━━━━━ Text

ROANOKE TIMES

                         Roanoke Times
                 Copyright (c) 1995, Landmark Communications, Inc.

DATE: SUNDAY, April 24, 1994                   TAG: 9404220162
SECTION: BUSINESS                    PAGE: F-1   EDITION: METRO 
SOURCE: By JIM SHEELER KNIGHT-RIDDER NEWSPAPERS
DATELINE: BOULDER, COLO.                                LENGTH: Long


BUSINESSES JUST STARTING TO DISCOVER INTERNET'S VALUE

Somewhere in upstate New York, a man has a question about his Macintosh communication system and sends out a worldwide electronic message asking for an answer.

Thousands of miles away, on a snowy day in Boulder, Dan Angst, regional sales manager at Compatible Systems Corp., happens to be browsing around the Internet and sees the cry for help on his computer screen.

``We can easily help this guy out,'' Angst says, clacking away at the keyboard. It turns out the New Yorker needed assistance with a product manufactured by the Boulder-based computer networking company.

With a click of his mouse, Angst sends the message off to Compatible Systems' technical support department. Within hours, technicians will respond to the question, type up a detailed answer and send it back to the man in New York.

━━━━━━━━━━

# Work instructions
According to the article on businesses and the Internet, what position does Dan Angst hold at Compatible Systems Corp.?

━━━━━ Data under study

{"compound": "CaYSe2", "space_group": "P4/mmm", "method": "MS2", "remark": "doubtful: it includes the strain energy of another functional's geometry", "formation enthalpy [eV per atom]": -2.00}
{"compound": "Pt3Ni7", "space_group": "C2/m", "method": "PET-OMat-S (machine-learned potential)", "formation enthalpy [eV per atom]": -0.08, "lab value": "Pt0.3Ni0.7 (alloy, Fm-3m): formation enthalpy -7.811 kJ/mol, or -0.08096 eV/atom (298 K, solid solution, from solid Pt and Ni)"}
Calculated properties

compound  case  measured  functional  vacuum work function [eV]
(11-20) hexagonal close-packed tin surface  10.1 Å thick film  Sn (I41/amd): work function 4.3 eV (clean surface)  DFT-HSE06  4.01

DFT results

V5CrRu2 (I4/mmm) by DFT-r2SCAN → principal component of the electric field gradient at the chromium site 2.61 ×10²¹ V/m², asymmetry parameter of the electric field gradient at Cr 0.00, Cr quadrupolar coupling magnitude 9.46 MHz, highest ν$_{NQR}$(Cr) 4.73 MHz, principal component of the electric field gradient at the ruthenium site -2.74 ×10²¹ V/m², asymmetry parameter of the electric field gradient at Ru 0.00
Nb$_{2}$TaZn (P4mm) by DFT-r2SCAN → interband ε$_{2}$ at 3 eV 22, interband ε$_{2}$ at 5 eV 13
AlSi$_{2}$Zr$_{2}$ (C2/c) by DFT-r2SCAN → minimum Si–Si interatomic distance 2.40 angstrom, shortest Al–Si bond length 2.50 angstrom, shortest Zr–Si bond length 2.81 angstrom
VCo4Ge2 (R-3m) by DFT-r2SCAN → shortest Co–Ge bond length 2.35 angstrom, shortest V–Co bond length 2.39 angstrom
SrAuScS3 (P21/m) by DFT-r2SCAN → ħω_p 0.29 eV, rms Fermi velocity ⟨v_F²⟩^(1/2) 2.36 ×10⁵ m/s, min. plasma freq. 0.05 eV, ω$_{p}$,max 0.46 eV, resistivity scaling figure of merit ρλ for the best axis 689 ×10⁻¹⁶ Ω m²
hexagonal BiNa$_{3}$ (P6$_{3}$/mmc) by GW (G₀W₀@HSE06) → theoretical direct gap E$_{g}$^dir 0.55 eV, Z(VBM) 0.68, quasiparticle weight at the conduction band minimum 0.71; vs measured: BiNa3 (6-layer polytype, P63/mmc): band gap = 0.07 eV (film, 3 layers, 4.5 K, scanning tunnelling spectroscopy)
C$_{14}$H$_{14}$CdO$_{8}$ (P$\bar{1}$) by r2SCAN+rVV10 shifted to the HSE06 gap → RI at 589 nm (vibration direction 38° from b) 1.55, RI at 589 nm (along a) 1.89, 589 nm refractive index for polarization 30° off the c-axis 2.09
LiRa2AmO6 (Fm-3m) by DFT-HSE06 → theoretical E$_{gap}$ 2.09 eV
Ir$_{6}$MnZn (P4/mmm) by DFT-r2SCAN → theoretical E$_{gap}$ 0.00 eV
S$_{2}$SmTl (R$\bar{3}$m) by r2SCAN+rVV10 → in-plane (ab) electron effective mass 0.59 m_0, electron effective mass along [001] 9.0 m_0
RbHS2O7 (P21/c) by DFT-r2SCAN → effective electron mass at 8° to the [10$\bar{1}$] direction 0.54 m_0, electron mass transverse to that direction 0.72 m_0
Mn$_{2}$Rh (Cmcm) by DFT-r2SCAN → average Bader charge of Mn 0.51 e, average Bader charge of Rh -1.01 e
ordered NaBr$_{0.8}$Cl$_{0.2}$ (Immm) by DFT-HSE06 → theoretical direct gap E$_{g}$^dir 5.54 eV, theoretical SOC-corrected band gap 5.40 eV, theoretical smallest direct gap including spin–orbit coupling (SOC) 5.40 eV
C$_{6}$H$_{4}$O$_{2}$NCl (P$\bar{1}$) by r2SCAN+rVV10 → atomic volume 10.6 A^3/atom; vs measured: volume = 11.04 Å³/atom (90 K, diffraction)
FrH$_{4}$Rb$_{3}$ (I4/mmm) by r2SCAN+rVV10 → in-plane (ab) electron effective mass 0.50 m_0, electron effective mass along [001] 0.49 m_0
Mg$_{8}$Rh (I4/mmm) by DFT-r2SCAN → average Bader volume of Mg 13.2 Å^3, average Bader volume of Rh 62.7 Å^3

━━━━━━━━━━

# Response area
He is the regional sales manager.